Candy-sorting robots are in plentiful supplies on these pages, and with good reason — they’re a great test of the complete suite of hacker tools, from electronics to machine vision to mechatronics. So we see lots of sorters for Skittles, jelly beans, and occasionally even Reese’s Pieces, but it always seems that the M&M sorters are the most popular.

This M&M sorter has a twist, though — it finds the elusive and coveted peanutless candies lurking in most bags of Peanut M&Ms. To be honest, we’d never run into this manufacturing defect before; being chiefly devoted to the plain old original M&Ms, perhaps our sample size has just been too small. Regardless, [Harrison McIntyre] knows they’re there and wants them all to himself, hence his impressive build.
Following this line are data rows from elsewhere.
Orthorhombic Bi5As4S from first principles

Bi5As4S was modelled from Sc5As4Te (Immm) by replacing Sc by Bi, then replacing Te by S.

Structure relaxed by r2SCAN in the program VASP. Relaxed separately: PBEsol (VASP) and the machine-learned potential PET-OMat-S.

Computing times, on virtual CPUs of a shared Intel Xeon server
Method | k-points | One run
r2SCAN (VASP) | 7×7×7 | 4.1 min on 4 CPUs
PBEsol (VASP) | 7×7×7 | 4.2 min on 2 CPUs
r2SCAN-L (VASP) | 7×7×7 | 4.7 min on 2 CPUs
PET-OMat-S | n/a | under 1 s on 1 CPU
One run is the wall time to compute the 10-atom cell from scratch, at fixed geometry with those k-points, plus any analysis of its bands, orbitals and charges, which differs between methods.

A machine-learned potential finds that this structure, once disturbed, distorts and gains at least 17 meV per atom. The formation energy's elemental references include the S8 molecule. The density of states is a broadened average over interpolated bands, and can be 20% or more from the value at the Fermi level itself.

Method | Formation energy (eV/atom) | Volume per atom (Å³) | Density of states at E_F (states/eV per atom)
r2SCAN | −0.015 | 26.72 | 0.47
PBEsol | −0.040 | 26.03 | 0.45
PET-OMat-S | −0.007 | 27.18 | n/a

It has no band gap in r2SCAN, and the states at the Fermi level are mainly Bi p.

At 0 K, PET-OMat-S finds it unstable, with imaginary vibration at the zone centre (down to 101i cm⁻¹).

The crystal is orthorhombic, Immm (No. 71), with a = 4.290 Å, b = 6.000 Å, c = 20.766 Å. Its sites are Bi 2a (0, 0, 0), 4i (0, 0, 0.1974), 4i (0, 0, 0.3971); As 4j (1/2, 0, 0.0996), 4j (0, 1/2, 0.1980); S 2d (0, 1/2, 0).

Computed properties of Ta2Ti2WRu3 (P4mm)

Ta2Ti2WRu3 was built from Ti4WRu3 (P4/mmm) by making a 2 + 2 superlattice of Ti and Ta (001) planes.

Our DFT code relaxed the cell in r2SCAN, with our DFT code's soft PAW datasets, plane waves to 500 eV, Gaussian smearing of 0.1 eV. A copy was also relaxed with the hybrid HSE06 (our DFT code), PBEsol (our DFT code) and the hybrid HISS+SOC (our DFT code).

Computing times, on virtual CPUs of a shared AMD EPYC server
Method | k-points | One run
r2SCAN (our DFT code) | 11×11×3 | 54 s on 1 CPU
r2SCAN (VASP) | 11×11×3 | not given
PBEsol (our DFT code) | 11×11×3 | 32 s on 1 CPU
OFR2 (VASP) | 11×11×3 | not given
r2SCAN+SOC (our DFT code) | 11×11×3 | 1.8 min on 1 CPU
HSE06 (our DFT code) | 10×10×3 | 57 s on 6 CPUs
HISS+SOC (our DFT code) | 10×10×3 | 2.8 min on 16 CPUs
One run is the wall time to compute the 8-atom cell from scratch, at fixed geometry with those k-points, plus any analysis of its bands, orbitals and charges, which differs between methods.

HSE06 tends to make a metal's bands too wide and its moments too large, so a GGA is often nearer to measurement. HISS+SOC tends to make a metal's bands too wide and its moments too large, so a GGA is often nearer to measurement. HISS is a doubly range-separated hybrid on PBE, with exact exchange only at middle range. The density of states is a broadened average over interpolated bands, and can be 20% or more from the value at the Fermi level itself.

The crystal is tetragonal (P4mm). Its primitive cell in extended XYZ format, in Å:
8
Lattice="3.1347 0 0 0 3.1347 0 0 0 12.5701" pbc="T T T"
Ta 0 0 1.52
Ta 0 0 4.774
Ti 0 0 10.942
Ti 0 0 7.929
Ru 1.567 1.567 6.319
Ru 1.567 1.567 3.207
Ru 1.567 1.567 9.352
W 1.567 1.567 12.522

At 0 K, PBEsol finds no imaginary vibration at the zone centre.

Property | Method and value
Formation energy (eV/atom) | r2SCAN gives −0.500, HSE06 gives −0.615, PBEsol gives −0.435
Volume per atom (Å³) | r2SCAN gives 15.44, HSE06 gives 15.32, PBEsol gives 15.16, HISS+SOC gives 15.25
Bulk modulus (GPa) | HSE06 gives 248, PBEsol gives 244
Density of states within 0.4 eV of E_F (states/eV per atom) | r2SCAN gives 0.50, HSE06 gives 0.31, PBEsol gives 0.58, HISS+SOC gives 0.25
Shear modulus (GPa) | PBEsol gives 92
Debye temperature from elasticity (K) | PBEsol gives 360

It has no band gap in r2SCAN, and the states at the Fermi level are mainly Ru d, Ta d and W d. It has none in HSE06 or HISS+SOC either. The machine-learned potential PET-MAD-S 1.6 disagrees on the bulk modulus, giving 174 GPa.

Computed properties of Sn4SPoTe2 (Fmm2)

This crystal was modelled from Ge4SSeTe2 (Fmm2) by replacing Se by Po, then replacing Ge by Sn.

How was it computed?
VASP relaxed the cell in r2SCAN, with PBE PAW potentials (S, Sn_d, Te, Po_d), a 500 eV cutoff, Gaussian smearing of 0.02 eV. A copy was also relaxed with PBEsol (VASP) and the machine-learned potential PET-MAD-S 1.6.

Computing times, on virtual CPUs of a shared Intel Xeon server
Method | k-points | One run
r2SCAN (VASP) | 5×5×5 | 3.6 min on 4 CPUs
PBEsol (VASP) | 5×5×5 | 3 min on 2 CPUs
HSE06 (VASP) | 3×3×3 | 6.7 min on 16 CPUs
PET-MAD-S 1.6 | n/a | under 1 s on 1 CPU
One run is the wall time to compute the 8-atom cell from scratch, at fixed geometry with those k-points, plus any analysis of its bands, orbitals and charges, which differs between methods. Semilocal runs correct the energies, forces and stresses of HSE06 (VASP) for a coarse k-mesh, and a single run's time leaves them out.

The formation energy's elemental references include the S8 molecule.

Where are the atoms?
The crystal is orthorhombic (Fmm2). Its primitive cell in fractional coordinates:
a, b, c = 7.808, 6.41, 7.698 Å; α, β, γ = 66.48°, 48.83°, 64.69°
S 0.4548 0.4548 0.5452
Sn 0.2655 0.7419 0.2581
Sn 0.7419 0.2655 0.7345
Sn 0.0431 0.488 0.9569
Sn 0.488 0.0431 0.512
Po 0.9831 0.9831 0.0169
Te 0.2289 0.2289 0.2711
Te 0.7289 0.7289 0.7711

What does the calculation predict?
Formation energy (eV/atom): r2SCAN gives −0.245, PBEsol gives −0.264, PET-MAD-S 1.6 gives −0.253
Volume per atom (Å³): r2SCAN gives 32.28, PBEsol gives 30.66, PET-MAD-S 1.6 gives 32.76

It has no band gap in r2SCAN.

What is known of its stability?
At 0 K, PET-MAD-S 1.6 finds it unstable, with imaginary vibration at the zone centre (down to 62i cm⁻¹).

To detect the squib confections, he built a tiny 3D-scanner from a line laser, a turntable, and a Raspberry Pi camera. After scanning the surface to yields its volume, a servo sweeps the candy onto a scale, allowing the density to be calculated. Peanut-free candies will be somewhat denser than their leguminous counterparts, allowing another servo to move the candy to the proper exit chute. The video below shows you all the details, and more than you ever wanted to know about the population statistics of Peanut M&Ms.

We think this is pretty slick, and a nice departure from the sorters that primarily rely on color to sort candies. Of course, we still love those too — take your pick of quick and easy, compact and sleek, or a model of industrial design.